**The problem:** Check these three statements against the text on LMJV and its supply chain. For each, answer yes if it agrees with the text or no if it does not, and quote the exact words that decide it. (a) The HS2 Phase One enabling works contracts are contracted under NEC option C. (b) The formal training course is endorsed by the Institute of Environmental Management and Assessment. (c) The paper focuses on the Enabling Works Contract on the southern section of HS2 Phase One.

LMJV is a contract management organisation (CMO) that manages the delivery of work by its supply chain. The contract is structured by almost 100 separate work packages that are “mini projects” with individual LMJV project managers, supporting teams and specific subcontractors delivering the work. Many of the subcontractors are small to medium enterprises (SMEs) that often do not have full-time environmental resources to support and advise on the very high standards of environmental management required by HS2.

LMJV has implemented a range of tools to communicate and support the supply chain in delivering environmental requirements, including a formal training course specially designed for and supply chain construction managers and supervisors, endorsed by the Institute of Environmental Management and Assessment (IEMA), the professional body for environmental management.

This paper describes how these tools have been employed to upskill the supply chain in environmental management, how the approach can be transferred to other parent company projects and to share with HS2 and their contractors.

Background and industry context

The HS2 Phase One enabling works contracts (EWC) are contracted under NEC option F.[1]

This paper focuses on the Enabling Works Contract (EWC) on the northern section of High Speed Two (HS2) Phase One delivered by the Laing O’Rourke Murphy joint venture (LMJV).

This is a management contract in which LMJV is the management contractor and the works are delivered by around 100 work packages by a range of subcontractors.

Many of the subcontractors are small to medium enterprises (SMEs) that are highly specialist, niche services, including specialist ecology and landscape management suppliers. These subcontractors may not have developed environmental management systems (EMS) or the skills, knowledge and competence to manage the very high environmental standards imposed by HS2 Environmental Minimum Requirements (EMR). However, where best practice and innovation was evident, it was recognised that a platform to share and showcase this was required.

**Stored data:**
-2.931], [4.557, 7.234, -2.931], [4.557, 1.426, -2.931], [3.038, 7.276, -1.897], [3.038, 1.469, -1.897], [0.0, 7.276, -1.897], [0.0, 1.469, -1.897], [1.519, 4.288, -1.087], [1.519, 10.096, -1.087], [4.557, 4.288, -1.087], [4.557, 10.096, -1.087], [3.038, 3.079, -1.02], [3.038, 8.886, -1.02], [0.0, 3.079, -1.02], [0.0, 8.886, -1.02], [3.038, 5.69, -0.913], [3.038, 11.498, -0.913], [0.0, 5.69, -0.913], [0.0, 11.498, -0.913], [1.519, 4.504, 0.913], [1.519, 10.312, 0.913], [4.557, 4.504, 0.913], [4.557, 10.312, 0.913], [1.519, 7.116, 1.02], [1.519, 1.308, 1.02], [4.557, 7.116, 1.02], [4.557, 1.308, 1.02], [3.038, 5.907, 1.087], [3.038, 0.099, 1.087], [0.0, 5.907, 1.087], [0.0, 0.099, 1.087], [1.519, 2.918, 1.897], [1.519, 8.726, 1.897], [4.557, 2.918, 1.897], [4.557, 8.726, 1.897], [3.038, 2.961, 2.931], [3.038, 8.769, 2.931], [0.0, 2.961, 2.931], [0.0, 8.769, 2.931], [3.038, 5.772, 3.02], [3.038, 11.58, 3.02], [0.0, 5.772, 3.02], [0.0, 11.58, 3.02], [4.557, 5.814, 4.054], [4.557, 0.006, 4.054], [1.519, 5.814, 4.054], [1.519, 0.006, 4.054], [3.038, 2.826, 4.864], [3.038, 8.634, 4.864], [0.0, 2.826, 4.864], [0.0, 8.634, 4.864], [4.557, 1.616, 4.931], [4.557, 7.424, 4.931], [1.519, 1.616, 4.931], [1.519, 7.424, 4.931], [4.563, 4.226, 5.046], [4.556, 10.031, 5.033], [1.512, 4.228, 5.042], [1.523, 10.029, 5.032], [6.08, 8.85, 6.865], [3.028, 3.036, 6.86], [3.036, 8.859, 6.872], [6.088, 3.042, 6.877], [6.092, 11.472, 6.922], [3.034, 5.66, 6.959], [3.035, 11.458, 6.928], [-0.004, 5.636, 6.988], [4.569, 10.263, 7.023], [1.519, 10.249, 7.033], [4.543, 4.444, 7.052], [1.526, 4.446, 7.053], [-0.01, 7.261, 7.844], [3.031, 7.263, 7.848], [3.017, 1.444, 7.812], [0.033, 1.443, 7.827], [4.552, 7.283, 8.87], [1.507, 7.285, 8.87], [1.535, 1.438, 8.911], [4.554, 1.444, 8.81], [4.586, 10.196, 8.95], [1.514, 10.217, 8.979], [4.513, 4.296, 8.986], [1.558, 4.297, 9.0], [3.06, 10.164, 9.97], [-0.006, 4.305, 9.962], [6.078, 10.206, 10.042], [3.042, 4.366, 10.112], [4.54, 7.354, 10.807], [1.516, 7.364, 10.8], [1.478, 1.458, 10.871], [4.587, 1.455, 10.682], [3.037, 8.592, 10.882], [6.051, 5.892, 10.91], [6.042, 2.71, 10.905], [3.014, 6.007, 10.976], [-0.01, 8.6, 10.914], [3.077, 2.677, 11.002], [3.151, 0.078, 11.063], [6.038, 0.176, 11.02], [4.691, 7.207, 12.739], [1.342, 7.205, 12.728], [1.647, 4.387, 12.831], [4.278, 4.364, 12.842], [1.645, 1.281, 12.835], [4.352, 1.314, 13.602], [5.997, 5.401, 13.099], [3.094, 11.134, 13.341], [4.871, 10.233, 13.156], [1.372, 10.157, 13.156], [2.983, 6.015, 13.375], [2.925, 2.894, 13.414], [6.101, 8.593, 13.667], [6.158, 0.217, 13.773], [4.72, 6.382, 15.502], [1.18, 6.302, 15.542], [1.524, 10.594, 16.085], [4.526, 10.441, 16.039], [-0.094, 4.068, 16.147], [2.977, 4.374, 16.036], [1.374, 1.891, 16.134], [2.972, 8.044, 16.768], [4.343, 1.785, 16.003], [-0.033, 8.243, 17.073], [4.518, 5.744, 18.336], [2.987, 11.722, 18.38], [1.478, 5.725, 18.347], [-0.111, 11.78, 18.32], [4.421, 9.246, 19.074], [2.97, 3.097, 18.594], [1.542, 9.276, 19.09], [-0.07, 3.122, 18.682], [4.49, 1.511, 20.666], [2.986, 7.266, 20.652], [1.443, 1.473, 20.692], [-0.046, 7.254, 20.656], [4.481, 4.67, 21.222], [2.975, 10.511, 21.438], [1.45, 4.658, 21.229], [-0.066, 10.508, 21.353], [4.507, 8.783, 23.213], [2.997, 2.953, 23.102], [1.402, 8.794, 23.222], [-0.068, 2.953, 23.101], [4.547, 0.388, 23.612], [2.904, 6.216, 23.53], [1.477, 0.396, 23.628], [-0.138, 6.198, 23.534], [4.466, 4.226, 25.37], [3.02, 10.058, 25.471], [1.431, 4.203, 25.318], [-0.017, 10.006, 25.657]]}}], "notes_on_the_results": {"notes": ["in cells 1 and 2 one or more of the contact's atoms have at least four O neighbours, as in their oxide, which the mixed layer's thickness can miss; the barrier is that of this reacted interface", "at electron barriers under 0.31 eV the Fermi level is inside r²SCAN's own conduction band, whose electrons may hold the barrier up", "in all of its cells the two crystals have mixed, so the interface isn't abrupt: the barrier there is that of the mixed layer found, and not of the contact's own crystal and face, and the interface energy includes the heat of that reaction, as far as this thin cell and short search let it go", "the search could add or remove atoms at the chemical potentials given, as if from a reservoir, and the interface energy includes what that gained; had the two crystals been their only source, with pure elements left over, the same cells would give −3.41 J/m², or less if those elements reacted in turn", "the valence edge is the highest level on the k-mesh, without spin–orbit coupling, so the gap and the hole barrier may be a little over this method's converged values"]}, "run_times": ["structure search with the learned potential PET-MAD, 2 runs (238 atoms): 1,099 to 1,156 s each on 16 vCPUs (AMD EPYC).", "r²SCAN relaxation, 2 runs (238 atoms): 754 to 1,076 s each on 16 vCPUs (AMD EPYC, Intel Xeon).", "r²SCAN single point (238 atoms): 1,566 s on 16 vCPUs (AMD EPYC).", "r²SCAN single point (238 atoms): 652 s on 16 vCPUs (Intel Xeon)."]}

**Exercise solution:**
(a) No: "contracted under NEC option F".
(b) Yes: "endorsed by the Institute of Environmental Management and Assessment (IEMA)".
(c) No: "on the northern section of High Speed Two (HS2) Phase One".